Adv. Differential Equations 7 (12), 1409-1478, (2002) DOI: 10.57262/ade/1356651583
KEYWORDS: 58J37, 35B38, 35B40, 46E35, 53C21

Given $(M,g)$ a smooth compact Riemannian manifold of dimension $n \ge 3$, there exist $A, B > 0$ such that for any $u \in H_1^2(M)$, $$\Vert u\Vert_{2^\star}^2 \le A\Vert\nabla u\Vert_2^2 + B\Vert u\Vert_1^2 , $$ where $H_1^2(M)$ is the standard Sobolev space consisting of functions in $L^2(M)$ whose gradient is also in $L^2(M)$. The best possible $A$ in this inequality is $K_n^2$, where $K_n$ is the sharp constant $K$ in the Euclidean Sobolev inequality $\Vert u\Vert_{2^\star} \le K\Vert\nabla u\Vert_2$. Thanks to previous work by Druet-Hebey-Vaugon and Hebey, it turns out that the above inequality with $A = K_n^2$ is always true when $n = 3$, in other words without any assumption on the manifold, and true when $n = 4$ if the scalar curvature is everywhere negative, or the scalar curvature is nonpositive and the manifold is conformally flat, or the sectional curvature is nonpositive and a local isoperimetric inequality as in the Cartan-Hadamard conjecture holds.
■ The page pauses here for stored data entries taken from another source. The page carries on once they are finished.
# Properties predicted by machine learning for real and hypothetical materials (not calculations)

Crystal, Space group, Case, Functional, Remark, Result
HoPdCa, P-62m, -, ML-r²SCAN, -, modulus of rigidity (G) 15.0 GPa
film of a-Ca2Sc2O5 on Si, -, -, ML-r²SCAN with hybrid band edges, a learned potential made the glass; this method failed a lab check, CBO (insulator relative to the semiconductor) 1.57 eV
Hf solute in Pt at 700 K, -, -, ML-r²SCAN, -, ΔG_seg at grain boundaries -0.04 eV
Pb2InTaO6, Fm-3m, temperature: 300, ML-r²SCAN, -, "lattice contribution to the thermal conductivity at 300 K (directional average, single isotope per element, r2SCAN + BTE) 1.75 W/m·K"
Y8Te3B4, C2/m, -, ML-HSE06, -, estimated bandgap 0.00 eV
"a-SiO2/(Ga,U)Ox/a-HfO2 (Ga:U = 75:25 in the interlayer)", -, -, ML-r²SCAN, a learned potential made the glass; this method failed a lab check; the HfO2 is largely crystalline, Vth change 0.070 V
Zr3CaN4, I4/mmm, -, ML-r²SCAN, -, bare plasma frequency ωpl 5.65 eV
Cu2GeS3 (copper germanium sulfide), Cmc21, "(110) surface, from the bulk band edges", ML-HSE06, -, ionisation energy 5.69 eV
amorphous Si29Se28S43, -, -, ML-r²SCAN+rVV10, a learned potential made the glass, material density 2.49 g/cc
amorphous In6P58Ag36, -, -, ML-r²SCAN with HSE06's shift, a learned potential made the glass; this method failed a lab check, estimated Tauc bandgap Eg 0.93 eV
ordered Ba2.25Sr0.75ZnSb2O9, C2/c, at 300 K, ML-r²SCAN+U, -, lattice thermal conductivity κ_pure of isotopically pure material 1.57 W/m·K
Fe0.55In0.24Ge0.21 glass, -, -, ML-r²SCAN, a learned potential made the glass; the modulus is about 15% above a fully relaxed glass's, Young's modulus 85 GPa
Sr4LiSb3O12, Im-3m, -, ML-r²SCAN, without LO-TO splitting, maximum zone-center phonon frequency (no LO-TO splitting) 791 cm-1
Se0.53Si0.31As0.16 glass, -, -, ML-r²SCAN+rVV10, a learned potential made the glass, formation energy per atom -0.27 eV atom⁻¹
Sc6AuIn5, Cmmm, -, ML-r²SCAN, -, formation enthalpy -0.58 eV atom⁻¹
LaAl0.5In0.5O3/Ba0.5Pb0.5Sn0.25Ti0.75O3 interface grown on PbTiO3(001), -, -, an ML model of a dielectric-dependent hybrid+SOC, this method failed a lab check, VBO (first layer relative to the second layer) -0.79 eV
Formula, Symmetry, Functional, Remark, Result
IrO2(110) with a NiAl(110) overlayer, -, ML-r2SCAN+rVV10, this method failed a lab check, W_sep 2.9 J/m^2
orthorhombic CoSmO3, Pnma, ML-r2SCAN+U, -, effective mass of holes 5 m0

Properties predicted by machine learning for real and hypothetical materials:

When GaAgTeS [Cc] (temperature: 300 K) is calculated with ML-r²SCAN+rVV10, the median lifetime of heat-carrying phonons is 11.0 ps.
We ran ML-DFT (r2SCAN) on AuAgCu2 [P4/mmm] and found that its interband contribution to ε2 at 0.5 eV is 44.2.
When In2Fe2Si3 [Cmcm] is calculated with ML-DFT (r2SCAN), the energy change from FM to the most stable non-FM ordering is -18 meV per magnetic atom.
We ran ML-DFT (r2SCAN) on CuSn3Ba2As4 [P-4m2] and found that its real permittivity ε′ at 633 nm is 8.3.
When Ga2InNaBr8 [P-3] is calculated with ML-r²SCAN+rVV10, the predicted minimum direct band gap with spin-orbit coupling is 3.63 eV.
When Mg2Al6InNi2Ag [R-3m] is calculated with ML-DFT (r2SCAN), the stiffness matrix element C33 is 154 GPa.
We ran ML-DFT (r2SCAN) on TaOBr3 [I4cm] and found that its energy separation between the two lowest conduction bands is 0.05 eV.
When InMnRe [Imma] is calculated with ML-DFT (r2SCAN), the largest local spin moment inside an integration sphere is 3.28 μ_B.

## TaRb<sub>3</sub>Te<sub>2</sub>S<sub>2</sub> in Fmm2
ML-r²SCAN+rVV10 results
G-modulus: 7.2 GPa

## NdAl2N3 in Cmc21
ML-r2SCAN meta-GGA results
high-frequency dielectric constant ε<sub>∞</sub>: 5.77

On the contrary, thanks to previous works by Druet-Hebey-Vaugon, the inequality with $A = K_n^2$ is false when $n \ge 4$ and the scalar curvature is positive somewhere. Independent considerations give that for any $\varepsilon > 0$ there exists $B_\varepsilon$ such that for any $u\in H_1^2(M)$, $$\Vert u\Vert_{2^\star}^2 \le (K_n^2+\varepsilon)\Vert\nabla u\Vert_2^2 + B_\varepsilon\Vert u\Vert_1^2 . $$ Defining $B_\varepsilon(g)$ as the smallest $B_\varepsilon$ in this inequality, the difficult question we are concerned with in this article is to describe the asymptotic behavior of $B_\varepsilon(g)$ as $\varepsilon\to 0$. A complete answer to this question is given.